The crowd is always mixed—locals, out-of-towners, and others from all parts of the city. Anyone can fit in, which makes the Bistro a great microcosm of the greatest city in the world. A group of old guys can be sitting next to a table of drunk investment bankers, who can be sitting next to a group of young women (probably in college), dressed to the nines, with straightened hair, full-makeup, tight shirts with plunging necklines, tanned skin, supple lips, piercing eyes, and–
Whew, sorry, got a little caught up in the moment there. Anyway, great crowd, ahem, great crowd.
I’m Here, What do I see? : The entrance to the Bistro has never been impressive based on the actual site of the pub itself. Cleanliness is questionable and the smell of stale beer permeates the air. This is all part of the Corner Bistro’s charm. Pending on the time of day, there could be a huge line of people waiting to be seated. It can be intimidating, but don’t turn away, unless you have either a closed mind or an exceptionally empty stomach.
Arguably, the most enjoyable part of the entrance starts before you are even inside. Tucked away on a quiet corner in NYC’s West Village, its location is a welcomed break from the bustling 8th Avenue. Upon seeing the red neon lights, which have withstood the tests of time, an unlikely sense takes over—the olfactory glands start doing their thing, and something hits you: the lovely smell of bacon. It wafts through the air and ushers you in like a good friend at the doorstep on a cold winter’s night. Smoky, porky, fatty delicious. It calls to you from the street. In only intensifies as you get closer—daddy’s home.
The Good Stuff: It is not without great sadness that I write the following sentence: The Corner Bistro is not currently the best burger in New York City. I am sorry.

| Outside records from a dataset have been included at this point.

Relaxed structures: WSb2S

Films of WSb2S with (110) faces were cut to different thicknesses. Each has the bulk's composition, and bare surfaces. Indices refer to the conventional cell of the ordered crystal (C2/m). The in-plane lattice was held at the bulk's, and all atoms relaxed.

The (110) surface of WSb2S (C2/m), 6.3 Å film, relaxed in r2SCAN:
16
Lattice="6.5476 0.0686 0 -0.7988 9.3573 0 0 0 18.2933" pbc="T T F"
S 2.995 6.401 6.332
Sb 5.741 3.797 6.921
W 1.514 5.089 7.356
Sb 5.317 1.041 7.494
Sb 1.533 0.302 7.937
Sb -0.196 6.976 8.046
W 4.018 5.484 8.397
S 2.6 3.598 8.792
S 3.166 7.51 9.501
W 1.749 5.625 9.896
Sb 5.962 4.132 10.247
Sb 5.032 1.449 10.356
Sb 1.248 0.71 10.799
W 4.252 6.019 10.937
Sb 0.025 7.311 11.372
S 2.772 4.707 11.961

The (110) surface of WSb2S (C2/m), 6.3 Å film, relaxed in PBEsol:
16
Lattice="6.4877 -0.0003 0 -0.8881 9.179 0 0 0 18.2933" pbc="T T F"
S 2.91 6.313 6.375
Sb 5.602 3.64 6.921
Sb 5.333 0.855 7.447
W 1.414 4.991 7.363
Sb 1.657 0.395 8.038
Sb -0.237 6.9 8.121
W 3.929 5.342 8.388
S 2.502 3.479 8.78
S 3.098 7.348 9.514
W 1.671 5.485 9.905
Sb 5.836 3.927 10.172
Sb 4.83 1.254 10.255
Sb 1.154 0.793 10.846
W 4.186 5.836 10.931
Sb -0.002 7.187 11.372
S 2.69 4.514 11.918

The (110) surface of WSb2S (C2/m), 9.4 Å film, relaxed in r2SCAN:
24
Lattice="6.5476 0.0686 0 -0.7988 9.3573 0 0 0 21.4216" pbc="T T F"
S 3.175 6.471 6.238
Sb 5.82 3.796 6.741
W 1.641 5.083 7.111
Sb 5.398 1.099 7.515
Sb 1.499 0.284 7.818
Sb -0.045 6.894 8.097
W 3.997 5.533 8.28
S 2.559 3.656 8.668
S 3.331 7.385 9.597
W 1.805 5.549 9.904
Sb 5.791 4.351 10.068
Sb 5.185 1.581 10.581
Sb 1.386 0.731 10.84
Sb -0.019 7.318 11.354
W 3.967 6.12 11.517
S 2.441 4.284 11.825
S 3.213 8.013 12.753
W 1.775 6.136 13.142
Sb 5.817 4.775 13.324
Sb 5.072 2.027 13.604
Sb 1.173 1.213 13.907
W 4.131 6.586 14.311
Sb -0.048 7.873 14.68
S 2.597 5.198 15.184

The (110) surface of WSb2S (C2/m), 9.4 Å film, relaxed in PBEsol:
24
Lattice="6.4877 -0.0003 0 -0.8881 9.179 0 0 0 21.4216" pbc="T T F"
S 3.081 6.381 6.313
Sb 5.658 3.632 6.861
W 1.558 4.946 7.13
Sb 5.251 0.92 7.581
Sb 1.473 0.339 7.819
Sb -0.107 6.765 8.116
W 3.896 5.388 8.308
S 2.454 3.527 8.702
S 3.242 7.245 9.617
W 1.709 5.423 9.922
Sb 5.671 4.17 10.085
Sb 5.08 1.409 10.611
Sb 1.407 0.789 10.81
Sb -0.072 7.207 11.337
W 3.89 5.954 11.5
S 2.358 4.132 11.805
S 3.146 7.85 12.72
W 1.703 5.989 13.113
Sb 5.707 4.612 13.306
Sb 5.015 1.859 13.603
Sb 1.236 1.278 13.84
W 4.042 6.431 14.292
Sb -0.058 7.745 14.561
S 2.519 4.995 15.109

The (110) surface of WSb2S (C2/m), 12.5 Å film, relaxed in r2SCAN:
32
Lattice="6.5476 0.0686 0 -0.7988 9.3573 0 0 0 24.5499" pbc="T T F"
S 3.197 6.363 6.199
Sb 5.859 3.759 6.589
W 1.658 5.003 7.103
Sb 5.398 1.101 7.48
Sb 1.589 0.19 7.726
Sb -0.025 6.826 8.045
W 4.029 5.47 8.272
S 2.583 3.593 8.672
S 3.346 7.344 9.554
W 1.831 5.505 9.898
Sb 5.81 4.301 10.053
Sb 5.259 1.524 10.374
Sb 1.486 0.685 10.586
Sb 0.006 7.315 11.239
W 3.984 6.085 11.484
S 2.463 4.252 11.82
S 3.315 7.978 12.73
W 1.793 6.145 13.066
Sb 5.772 4.914 13.311
Sb 5.09 2.188 13.964
Sb 1.317 1.349 14.176
Sb -0.032 7.929 14.497
W 3.947 6.725 14.652
S 2.432 4.886 14.996
S 3.195 8.637 15.878
W 1.749 6.76 16.278
Sb 5.803 5.404 16.505
Sb 4.987 2.683 16.824
Sb 1.179 1.772 17.07
W 4.12 7.226 17.447
Sb -0.081 8.471 17.961
S 2.581 5.867 18.351

The (110) surface of WSb2S (C2/m), 12.5 Å film, relaxed in PBEsol:
32
Lattice="6.4877 -0.0003 0 -0.8881 9.179 0 0 0 24.5499" pbc="T T F"
S 3.084 6.359 6.326
Sb 5.671 3.654 6.769
W 1.564 4.917 7.132
Sb 5.279 0.952 7.562
Sb 1.592 0.287 7.83
Sb -0.102 6.74 8.093
W 3.909 5.368 8.329
S 2.458 3.503 8.709
S 3.235 7.24 9.613
W 1.712 5.409 9.932
Sb 5.67 4.133 10.079
Sb 5.065 1.368 10.449
Sb 1.414 0.772 10.69
Sb -0.063 7.208 11.27
W 3.892 5.935 11.484
S 2.363 4.114 11.807
S 3.237 7.812 12.743
W 1.707 5.992 13.066
Sb 5.663 4.719 13.28
Sb 5.073 1.976 13.86
Sb 1.422 1.38 14.101
Sb -0.071 7.793 14.471
W 3.887 6.518 14.618
S 2.365 4.686 14.937
S 3.142 8.424 15.841
W 1.691 6.558 16.221
Sb 5.702 5.187 16.457
Sb 4.896 2.46 16.72
Sb 1.209 1.796 16.988
W 4.036 7.009 17.417
Sb -0.071 8.272 17.781
S 2.516 5.568 18.224

The (110) surface of WSb2S (C2/m), 15.6 Å film, relaxed in r2SCAN:
40
Lattice="6.5476 0.0686 0 -0.7988 9.3573 0 0 0 27.6782" pbc="T T F"
S 3.193 6.514 6.227
Sb 5.856 3.838 6.632
W 1.67 5.101 7.067
Sb 5.447 1.16 7.507
Sb 1.582 0.282 7.798
Sb -0.045 6.901 8.003
W 4.027 5.547 8.263
S 2.577 3.666 8.622
S 3.344 7.407 9.567
W 1.821 5.569 9.87
Sb 5.806 4.343 10.006
Sb 5.198 1.586 10.487
Sb 1.411 0.735 10.723
Sb 0.005 7.318 11.206
W 3.999 6.102 11.453
S 2.473 4.274 11.758
S 3.32 7.97 12.747
W 1.801 6.133 13.065
Sb 5.795 4.888 13.253
Sb 5.221 2.112 13.701
Sb 1.361 1.321 13.977
Sb -0.011 7.903 14.425
W 3.982 6.658 14.613
S 2.463 4.821 14.931
S 3.311 8.517 15.92
W 1.785 6.689 16.225
Sb 5.778 5.472 16.473
Sb 5.171 2.698 16.955
Sb 1.385 1.848 17.191
Sb -0.022 8.448 17.672
W 3.963 7.222 17.808
S 2.44 5.384 18.112
S 3.207 9.125 19.057
W 1.756 7.243 19.415
Sb 5.828 5.89 19.676
Sb 5 3.151 19.88
Sb 1.136 2.274 20.171
W 4.114 7.69 20.611
Sb -0.072 8.953 21.046
S 2.59 6.277 21.451

The (110) surface of WSb2S (C2/m), 15.6 Å film, relaxed in PBEsol:
40
Lattice="6.4877 -0.0003 0 -0.8881 9.179 0 0 0 27.6782" pbc="T T F"
S 3.087 6.439 6.346
Sb 5.678 3.691 6.783
W 1.573 4.98 7.122
Sb 5.342 0.991 7.617
Sb 1.596 0.347 7.881
Sb -0.114 6.789 8.066
W 3.913 5.409 8.33
S 2.456 3.546 8.686
S 3.236 7.273 9.626
W 1.709 5.445 9.924
Sb 5.668 4.166 10.063
Sb 5.023 1.425 10.567
Sb 1.357 0.801 10.785
Sb -0.068 7.203 11.241
W 3.899 5.947 11.48
S 2.368 4.13 11.783
S 3.229 7.815 12.763
W 1.703 5.99 13.076
Sb 5.668 4.704 13.261
Sb 5.113 1.937 13.717
Sb 1.375 1.36 13.961
Sb -0.068 7.772 14.417
W 3.897 6.486 14.602
S 2.371 4.661 14.916
S 3.231 8.346 15.895
W 1.701 6.529 16.198
Sb 5.667 5.273 16.437
Sb 5.131 2.496 16.893
Sb 1.465 1.872 17.111
Sb -0.069 8.31 17.615
W 3.891 7.031 17.754
S 2.363 5.203 18.052
S 3.143 8.93 18.992
W 1.686 7.067 19.349
Sb 5.714 5.688 19.613
Sb 4.891 2.95 19.797
Sb 1.146 2.306 20.062
W 4.027 7.496 20.556
Sb -0.078 8.785 20.895
S 2.512 6.037 21.332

The quality has slipped. The meat was underseasoned, and the broiler was probably too hot, yielding a charred, dry crust, with the inside being undercooked. The bacon was too crispy, and the fries were a little overdone. The patty was a good size—always a Corner Bistro staple—but the overall quality of the meat did not justify its size. As always, the McSorely’s Ale was smooth and crisp, but unfortunately, this was the highlight of the visit. The feeling that I was eating something I shouldn’t have been washed over me as I walked away from the Bistro. Had it been hyped in my own mind for so long that it could only disappoint? I do not know. At the end of the day, the burberboy was let down by the old staple. I will, of course, give the Bistro many chances to (re)prove itself to me, but for now, I will need to move ahead with a new beacon in a world of ground beef patties and buns.